Daily Archives: June 6, 2014

The (Board) Gamer’s Guide to Supply Management Part XXIII: Oddville

Do you sometimes feel like your Purchasing Department is the Island of Misfit Toys? Then OddVille is the game for you!

Oddly enough, several of you have been hired to build the city of OddVille, home to four powerful worker guilds. You will use your workers to obtain resources, coins and building projects in order to build the most valuable buildings and to gain the favour of guild members.

A city-building card-game, OddVille is a resource management game where, like in your real-world Purchasing department, you have limited resources to secure your contracts (buildings) and competing shareholders to appease (guilds).

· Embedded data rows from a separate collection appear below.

compound  symmetry  system  method  remark  result  measured
Y2Pd4SnSi3  Amm2  -  optB88-vdW  -  density of states within about 0.2 eV of the Fermi level 0.449 states/eV per atom  -
Fe2Co  P-3m1  -3% biaxial strain in the (0001) plane  r2SCAN  -  density of states within about 0.2 eV of the Fermi level 0.299 states/eV per atom; spin polarisation near the Fermi level -19.50 %; largest spin moment on one atom 2.928 μB; energy relative to the unstrained cell 29.67 meV/atom; mean in-plane stress, positive in tension -14.81 GPa  -
rhombohedral Sn2Se3  R-3m  with the lattice vectors of Sn2Te3  rVV10  doubtful  density of states within about 0.2 eV of the Fermi level 0.423 states/eV per atom  -
tetragonal MoRu2Cu  I4/mmm  -  optB86b-vdW  -  density of states within about 0.2 eV of the Fermi level 1.069 states/eV per atom; mean Fermi velocity 3.610 10⁵ m/s  -
tetragonal NaCa3Zn2  P4mm  with the lattice vectors of SrCa3Zn2  r2SCAN  -  density of states within about 0.2 eV of the Fermi level 0.703 states/eV per atom  -
trigonal Sn2SSeTe2  P3m1  biaxial ε∥ = +1%, (0001) plane  r2SCAN+rVV10  -  density of states within about 0.2 eV of the Fermi level 0.189 states/eV per atom; energy relative to the unstrained cell 1.691 meV/atom; mean in-plane stress, positive in tension 1.012 GPa  -
orthorhombic Hf2Nb2CN2  Imm2  -  BEEF-vdW  -  density of states within about 0.2 eV of the Fermi level 0.406 states/eV per atom  -
Ta4NbVC3  P3m1  -  PBEsol  doubtful: the k-mesh, or the interpolation on it, may be too coarse  density of states within about 0.2 eV of the Fermi level 0.305 states/eV per atom  -
MnSe2  P-3m1  on the lattice of MnS2  rVV10  -  density of states within about 0.2 eV of the Fermi level 0.616 states/eV per atom; mean Fermi velocity 3.384 10⁵ m/s; spin polarisation near the Fermi level -32.24 %; largest spin moment on one atom 2.549 μB  unstrained MnSe2 (pyrite, Pa-3): ordered moment 5 μB (for Mn)
KRuO3  P21/m  -  r2SCAN  -  density of states within about 0.2 eV of the Fermi level 0.329 states/eV per atom; spin polarisation near the Fermi level 99.96 %; largest spin moment on one atom 0.493 μB  -
cubic CaRuPdIn  F-43m  -  r2SCAN  -  density of states within about 0.2 eV of the Fermi level 0.617 states/eV per atom; mean Fermi velocity 4.398 10⁵ m/s  -
L12 Ni3Fe  Pm-3m  -1.2% biaxial strain in the (001) plane  HSE06  -  density of states within about 0.2 eV of the Fermi level 0.188 states/eV per atom; spin polarisation near the Fermi level 14.85 %; largest spin moment on one atom 3.562 μB; energy relative to the unstrained cell 2.884 meV/atom; mean in-plane stress, positive in tension -3.346 GPa  unstrained Ni3Fe (Pm-3m): ordered moment 3 μB (for Fe, ordered alloy, approximate value, neutron scattering)
LaAs2O4I  P4/mmm  -  r2SCAN-L  -  density of states within about 0.2 eV of the Fermi level 0.072 states/eV per atom  -
tetragonal TaPd2Al  P4/mmm  +2% (001) biaxial strain, out-of-plane dimension fixed  PBEsol  -  density of states within about 0.2 eV of the Fermi level 0.636 states/eV per atom; mean Fermi velocity 5.225 10⁵ m/s; energy relative to the unstrained cell 15.05 meV/atom; mean in-plane stress, positive in tension 7.715 GPa  -
tetragonal GaGe2Bi  I-42d  -  LDA  -  density of states within about 0.2 eV of the Fermi level 0.112 states/eV per atom  -
hexagonal Hf2OSe  P63/mmc  -  PBEsol  -  density of states within about 0.2 eV of the Fermi level 0.335 states/eV per atom; shear modulus (Hill average) 74.64 GPa; Young's modulus (Hill average) 194.9 GPa; elastic constant C11 257.5 GPa; elastic constant C12 86.79 GPa; elastic constant C13 146.4 GPa  -
tetragonal Y4LaAl5  P4/mmm  -  HSE06  -  density of states within about 0.2 eV of the Fermi level 0.285 states/eV per atom  -
CrB-type VB  -  +2.4% (100) biaxial strain, out-of-plane dimension fixed  PBEsol  -  density of states within about 0.2 eV of the Fermi level 0.332 states/eV per atom; mean Fermi velocity 3.861 10⁵ m/s; energy relative to the unstrained cell 22.26 meV/atom; mean in-plane stress, positive in tension 15.86 GPa  -
orthorhombic LaTiC  Pmmn  -  HSE06  -  density of states within about 0.2 eV of the Fermi level 0.777 states/eV per atom  -
tetragonal Ru4NiAu  P4/mmm  -  GAM  -  density of states within about 0.2 eV of the Fermi level 1.220 states/eV per atom; spin polarisation near the Fermi level -9.59 %; largest spin moment on one atom 0.556 μB  -
L10 NiPd  -  -  PBEsol  -  density of states within about 0.2 eV of the Fermi level 1.639 states/eV per atom; mean Fermi velocity 2.799 10⁵ m/s; spin polarisation near the Fermi level -74.07 %; shear modulus (Hill average) 81.50 GPa; Young's modulus (Hill average) 216.4 GPa; elastic constant C11 319.1 GPa  -
MAX-phase Nb2GaC  -  biaxial ε∥ = -0.75%, (0001) plane  HSE06  -  density of states within about 0.2 eV of the Fermi level 0.326 states/eV per atom; energy relative to the unstrained cell 1.537 meV/atom; mean in-plane stress, positive in tension -2.579 GPa  -
NbS  P-6m2  +1% biaxial strain in the (10-10) plane  r2SCAN+rVV10  -  density of states within about 0.2 eV of the Fermi level 0.608 states/eV per atom; mean Fermi velocity 5.763 10⁵ m/s; energy relative to the unstrained cell 3.348 meV/atom; mean in-plane stress, positive in tension 3.602 GPa  -
Ru2B3  P63/mmc  -  LDA (VWN)  -  density of states within about 0.2 eV of the Fermi level 0.190 states/eV per atom  -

And you win by securing the most contracts (just like you typically win in OddVille by securing the most buildings).

In OddVille, at the start of the game, each player gets:

  • four worker cards in her colour (which may be used to obtain coin, resources, or building permits) which represent the classes of workers you have available to task
  • nine worker meeples
  • one resource (wood, clay, stone, or crystal)

Just like in the real world, you have a small team and limited resources to work with.

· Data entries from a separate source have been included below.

Calculated properties

TiFe2Cd (P4/mmm) by HSE06 (remark: doubtful) -> highest spin moment of any atom 2.857 μ_B
CoGeF4 (C2/c), at 3 gigapascals by LDA -> highest spin moment of any atom 2.720 μ_B
Pb2CuFeO3S (P4/nmm) by HSE06 -> highest spin moment of any atom 4.169 μ_B
MnZrO3 (R3c), under biaxial strain of -0.75% in the (0001) plane by PBEsol -> highest spin moment of any atom 4.263 μ_B, E_strained − E_unstrained 1.278 meV/atom, average of the two in-plane principal stresses (tension taken as positive) -2.057 GPa
MnMoIr6 (P-6m2), spins 120° spiral by PBEsol -> highest spin moment of any atom 2.389 μ_B, energy difference ΔE with respect to the FM-initialised solution 86.21 meV per Mn atom
La6IrO12 (R-3), under biaxial strain of +1% in the (0001) plane by r2SCAN -> highest spin moment of any atom 1.657 μ_B, median of the optical transition energies 6.929 eV, E_strained − E_unstrained 1.988 meV/atom, average of the two in-plane principal stresses (tension taken as positive) 2.164 GPa
Li2MnSnSe4 (I-4), +3% biaxial strain in the (110) plane, other dimensions held by r2SCAN -> highest spin moment of any atom 4.397 μ_B, E_strained − E_unstrained 10.93 meV/atom, average of the two in-plane principal stresses (tension taken as positive) 2.184 GPa
LuNiF5 (C2/c) by r2SCAN -> highest spin moment of any atom 1.778 μ_B
NpOSe (P4/nmm), +2.4% uniaxial strain parallel to [100] by PBEsol -> highest spin moment of any atom 3.190 μ_B, E_strained − E_unstrained 4.382 meV/atom, uniaxial normal stress (compression negative) 3.671 GPa
KMnF3 (I4/mcm) by LDA (remark: not the ground state) -> highest spin moment of any atom 4.426 μ_B, magnetocrystalline anisotropy energy (MAE, easy axis positive) -0.001 meV/atom, E_MCA/V (easy axis positive) -0.016 MJ/m³, orbital magnetic moment μL of the most magnetic species 0.004 μ_B [experiment: KMnF3 (Pnma): ordered moment 4.8 μB (for Mn, give or take 0.2, at 10 K, by neutron diffraction, on a powder)]
Tl2CuNiCl6 (P-3m1) by HSE06 -> highest spin moment of any atom 1.639 μ_B
Rb3ErV2O8 (P-3m1), (11-20)-plane biaxial strain: +2.4%, cell clamped out of plane by HSE06 (remark: not the ground state) -> highest spin moment of any atom 2.958 μ_B
AmOCl (P4/nmm), +2.25% uniaxial strain along [110] by mBEEF -> highest spin moment of any atom 6.143 μ_B
Ce2O2S (P-3m1), under biaxial strain of +3% in the (0001) plane by optB86b-vdW+U -> highest spin moment of any atom 0.979 μ_B
VMoF6 (R-3) by MVS -> highest spin moment of any atom 2.551 μ_B
Ba3V2O6 (I4/mmm) by PBEsol (remark: doubtful: two programs disagree under PBEsol) -> highest spin moment of any atom 1.087 μ_B
CoRu5Sn6 (C2/m), under biaxial strain of +2.4% in the (001) plane by r2SCAN -> highest spin moment of any atom 1.903 μ_B
RbNaRuF6 (P312) by WC -> highest spin moment of any atom 1.526 μ_B
Cs2LiCrH6 (P-3m1) by WC -> highest spin moment of any atom 2.665 μ_B, magnetocrystalline anisotropy energy (MAE, easy axis positive) -0.004 meV/atom, E_MCA/V (easy axis positive) -0.040 MJ/m³, orbital magnetic moment μL of the most magnetic species -0.032 μ_B
K2MoF6 (P-3m1) by TPSS -> highest spin moment of any atom 1.651 μ_B
ZrCrSb (Pnma), +1.6% uniaxial strain along [010] by TM -> highest spin moment of any atom 3.022 μ_B
SrCrO2 (P4/mmm), under biaxial strain of -1% in the (100) plane by vdW-DF2 -> highest spin moment of any atom 3.091 μ_B
RaMnTeO6 (P312), at 6 gigapascals by LAK -> highest spin moment of any atom 2.853 μ_B
Mo2VSe2Te4 (P3m1), under biaxial strain of +2% in the (0001) plane by LDA -> highest spin moment of any atom 0.663 μ_B
Mg6MnO8 (Fm-3m), +1% uniaxial strain along [001] by vdW-DF-C09 -> highest spin moment of any atom 2.734 μ_B
KCuPS4 (I-4) by r2SCAN -> highest spin moment of any atom 0.341 μ_B
Ni2ZrSnO6 (R3), ferromagnetic by LDA+U -> highest spin moment of any atom 1.686 μ_B
vanadium monoselenide (P63/mmc), under biaxial strain of -2% in the (0001) plane by HSE06 (remark: not the ground state) -> highest spin moment of any atom 2.723 μ_B, E_strained − E_unstrained 7.580 meV/atom, average of the two in-plane principal stresses (tension taken as positive) -3.176 GPa
Pt2FeNi2Si2 (C2/m), spins up-up-down by LDA -> highest spin moment of any atom 1.351 μ_B
Ba2WCuO6 (I4/mmm) by r2SCAN -> highest spin moment of any atom 0.692 μ_B
VBr3 (C2/m) by HSE06+D3(BJ) -> highest spin moment of any atom 1.919 μ_B
GdCdAsO (P4/nmm), (001)-plane biaxial strain: -2.4%, cell clamped out of plane by HLE17 -> highest spin moment of any atom 6.585 μ_B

On each turn, a player can take one, and only one, of the following actions:

  • use an available worker (to obtain coin, resources, or building permits), dictated by the current worker classes available
  • build a building

Just like, in the real world, a Purchasing pro can only do one thing at a time — like executing a buy on contract to save money, building up the corporate intelligence, negotiating for a contract, or executing a contract.

The complexity of the game is that each worker, at a different experience level, has different skills, which means each worker can generate different amounts of coin, acquire different resources, and acquire building permits at different costs. Furthermore, once a worker has been committed to a task, that worker is unavailable for another task until your pool of available worker classes is empty (to model the amount of time a worker would be unavailable in the real world) or you are willing to spend coin to reclaim a worker class (as workers will work overtime for money). And, victory depends not only on which buildings are built but where they are built in OddVille (as bonuses can be obtained from orthogonally connected buildings and victory points are often dependent not on the building but its neighbours). (Similarly, sometimes the victory in a negotiation is not in the primary product or service being negotiated, but the value-adds or related products you manage to negotiate a deep discount on.)

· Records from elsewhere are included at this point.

SnSi4C5 (space group I-4) by r²SCAN -> calculated smallest direct gap 2.494 eV
Ag1 Cu1 Ga2 O4 (space group No. 187) by DD-PBE0 -> calculated smallest direct gap 3.014 eV
BaPtF (space group R-3m) by BLYP -> calculated smallest direct gap 1.155 eV
Al5PAsSb3 (space group Imm2), at 3 GPa by HSE06 -> calculated smallest direct gap 1.496 eV
Al1 B1 N1 P1 (space group No. 26), (100) in-plane biaxial strain of -1.5% by PBE0 -> calculated smallest direct gap 2.464 eV
Ge1 K3 Se3 (space group No. 12), (010) in-plane biaxial strain of -3.6% by LDA -> calculated smallest direct gap 2.098 eV
ordered CdTe$_{0.75}$Se$_{0.25}$ (space group No. 38) by HSE06 -> calculated smallest direct gap 1.367 eV
Ag1 K4 Rb1 Sb2 (space group No. 166) by PBEsol+D4+SOC -> calculated smallest direct gap 1.042 eV
ordered LuAgSe$_{1.5}$S$_{0.5}$ (space group No. 8), under 2 GPa pressure by r2SCAN0 -> calculated smallest direct gap 3.559 eV
GaPOTeSe2 (space group P1) by DD-RSH-CAM -> calculated smallest direct gap 2.680 eV
γ-InSe by LDA -> calculated smallest direct gap 0.197 eV; vs observed: smallest direct gap = 1.35 eV (rhombohedral)
Mg2Zn3O5 (space group I4/mmm) by HSE06 -> calculated smallest direct gap 4.549 eV; vs observed: Zn0.6Mg0.4O (alloy, wurtzite, P63mc): optical gap = 4.35 eV (film, 298 K, approximate, excitonic absorption edge, barrier layers, optical transmittance)
Cd2Hg5Te7 (space group R3m) by HSE06 -> calculated smallest direct gap 0.232 eV
weberite-type La$_3$TaO$_7$, ε_[100] = -0.5%, uniaxial by HSE06 -> calculated smallest direct gap 5.128 eV; vs observed: unstrained La3TaO7 (orthorhombic weberite, Cmcm): band gap = 4.6 eV
zincblende GaSb (space group No. 216) by HSE06 -> calculated smallest direct gap 0.795 eV; vs observed: band gap = 0.68 eV (sphalerite, 298 K)
F6 Pb1 Pd1 (space group No. 148), (0001) in-plane biaxial strain of -1% by HSE12s+SOC (remark: doubtful: it relaxed to a cell whose proportions differ from the given one's by over 8%) -> calculated smallest direct gap 3.596 eV, energy relative to the unstrained cell 0.106 meV/atom, mean in-plane stress, positive in tension -0.072 GPa
double perovskite Sr2AlTaO6 (space group Fm-3m), +3% biaxial strain in the (110) plane by r2SCANh -> calculated smallest direct gap 4.717 eV
Pb1 Pt4 Si3 Ti4 (space group No. 121), fixed Ti$_4$Pt$_4$GeSi$_3$ cell by r2SCAN50 -> calculated smallest direct gap 3.473 eV
ordered Cd$_{0.2}$Zn$_{0.8}$S$_{0.6}$Te$_{0.4}$ (space group No. 160) by mBJ -> calculated smallest direct gap 1.579 eV
ordered GeS$_{0.2}$Se$_{0.6}$Te$_{0.2}$ (space group No. 160), (0001) in-plane biaxial strain of -0.5% by HSEsol -> calculated smallest direct gap 0.634 eV
Ac1 Br1 Ge1 Mg1 (space group No. 166) by HSE06+D3(BJ) -> calculated smallest direct gap 1.530 eV
Al2CO (space group P-4m2), +2% biaxial strain in the (001) plane by HSE06 -> calculated smallest direct gap 2.589 eV
ordered W$_{0.25}$Mo$_{0.75}$S$_{0.25}$Se$_{1.75}$ (space group No. 156), under 1.5 GPa pressure by HSE06+D3(BJ) -> calculated smallest direct gap 1.470 eV
Al3 P1 Sb2 (space group No. 156) by HSE06 -> calculated smallest direct gap 0.685 eV
Al1 H1 Na1 P1 (space group No. 186), under 5 GPa pressure by r²SCAN -> calculated smallest direct gap 3.406 eV
Ca6 S1 Se4 Te1 (space group No. 12) by HSEsol -> calculated smallest direct gap 3.389 eV
Ni2GeO6 (space group C2/m) by LDA -> calculated smallest direct gap 1.292 eV
Ba2 K1 O1 P1 (space group No. 123) by HSE06 -> calculated smallest direct gap 1.142 eV
chalcopyrite MgGeP$_2$, (100) in-plane biaxial strain of +2% by HSE06 -> calculated smallest direct gap 2.236 eV, energy relative to the unstrained cell 5.604 meV/atom, mean in-plane stress, positive in tension 1.997 GPa; vs observed: unstrained MgGeP2 (sphalerite, F-43m): band gap = 2.0 eV
Be2 N3 Sb1 Si2 (space group No. 5) by RS-DDH -> calculated smallest direct gap 2.880 eV
MgLiCuSnS4 (space group I-4), +3% biaxial strain in the (001) plane by HSE06 -> calculated smallest direct gap 2.109 eV, energy relative to the unstrained cell 7.352 meV/atom, mean in-plane stress, positive in tension 1.787 GPa
O10 Pb4 Zr3 (space group No. 139) by HISS -> calculated smallest direct gap 3.603 eV, hole mass (harmonic mean over directions) 0.600 m_e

Obtaining coin is straight-forward, a worker is tasked and coin is received. In order to acquire a resource, the worker must be given coin equal to the current cost of the resource and tasked with obtaining it, and to acquire a building permit, the worker must be given coin equal to the cost of the building permit desired. The cost of resources depends on how many other players are currently seeking that resource (and go from 0 to 2 coin, as the first seeker is able to acquire extra and sell enough to cover cost) and the cost of building permits depend on the skill of the worker who is negotiating them (and go from 0 to 5). In order to build a building, the player must have the required resources (shown on the permit) and a free worker meeple to staff the building. When a building is built, the player obtains any bonus associated with the building (such as a resource, coin, or guild member) and any adjacent connected buildings in the town. If the player gains the help of a guild member, he or she gets to use the special assistance of that guild member whenever applicable for as long as she has the help of the guild member. For example, if a player builds a building for the blue guild and gains the help of the Human Resources Manager, she can use any worker card to gain any resource (as her workers have access to the special skills of the Human Resource Manager).

The game ends when a player has placed her 6th worker in the city. Her score is the sum of the value of each building she has a worker meeple on, the value of the special guild members she has acquired the help of, and 1 point for each worker meeple on the resources board. (Similarly, the value of a Purchasing department is the value of each contract cut, the value generated for each stakeholder, and the value of value-added services she has managed to obtain on behalf of the Purchasing Department).

OddVille is a very odd little game, but has the advantage that, unlike many more complex worker placement games, you can generally finish a game with 10 minutes per player once you get the hang of it. You can play multiple head-to-head games against your cube mate, or a couple of 3 or 4-player games in a lunch-hour.